### How to complete this task
According to the court opinion on the Iellimo restraining order, on what date was the appeal argued?

### Source extract
++++++++++++++++++++
On appeal from the Superior Court of New Jersey, Chancery Division, Family Part, Essex County, Docket No. FV-07-304-08.

Per curiam.



Argued November 18, 2008

Before Judges Parker, Yannotti and LeWinn.

Defendant, Nicholas Iellimo, appeals from the final restraining order (FRO) entered against him on September 24, 2007, pursuant to the Prevention of Domestic Violence Act, N.J.S.A. 2C:25-17 to -35. We affirm.

The parties were married in 2001 and have one daughter who was born on October 4, 2002. On July 19, 2007, plaintiff, Marta Iellimo, obtained a domestic violence temporary restraining order (TRO) against defendant claiming that, in the past several months, [defendant] has assaulted her several times by elbowing her in the eye, attempting to push her down stairs and pushed her against a wall. Plaintiff stated that defendant forced her to have sex, threatening that he was going to get her pregnant. Plaintiff stated that defendant tapes her telephone calls and restrains her in their house by hiding the keys to the house. Plaintiff stated that defendant feels that she may be close to reporting incidents to police or leaving him, so [he] threatens that he will keep the child.
++++++++++++++++++++
### Given information
Ga 5.227 8.085 4.063
Ga 4.343 11.159 4.056
N 7.005 1.987 5.932
N 9.212 4.277 5.944
N 10.527 9.647 5.944
N 1.683 0.458 5.966
N 10.092 1.224 5.959
N 3.897 2.744 5.979
N 0.805 3.512 5.958
N 6.112 5.034 5.97
N 3.014 5.808 5.952
N -0.071 6.586 5.971
N 8.341 7.345 5.969
N 5.224 8.098 5.999
N 2.124 8.877 5.975
N 7.452 10.414 5.967
N 4.338 11.162 6.002
Ga 6.555 0.21 6.592
Ga 3.441 0.968 6.616
Ga 0.377 1.733 6.622
Ga 8.76 2.491 6.579
Ga 5.668 3.241 6.582
Ga 2.573 4.025 6.596
Ga 10.979 4.791 6.589
Ga 7.881 5.555 6.566
Ga 4.776 6.302 6.592
Ga 1.707 7.089 6.595
Ga 10.099 7.88 6.604
Ga 7.001 8.625 6.578
Ga 3.888 9.374 6.607
Ga 0.806 10.154 6.621
Ga 9.215 10.913 6.605
N 8.755 2.493 8.537
N 5.659 3.232 8.537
++++++++++++++++++++
### Finished exercise
November 18, 2008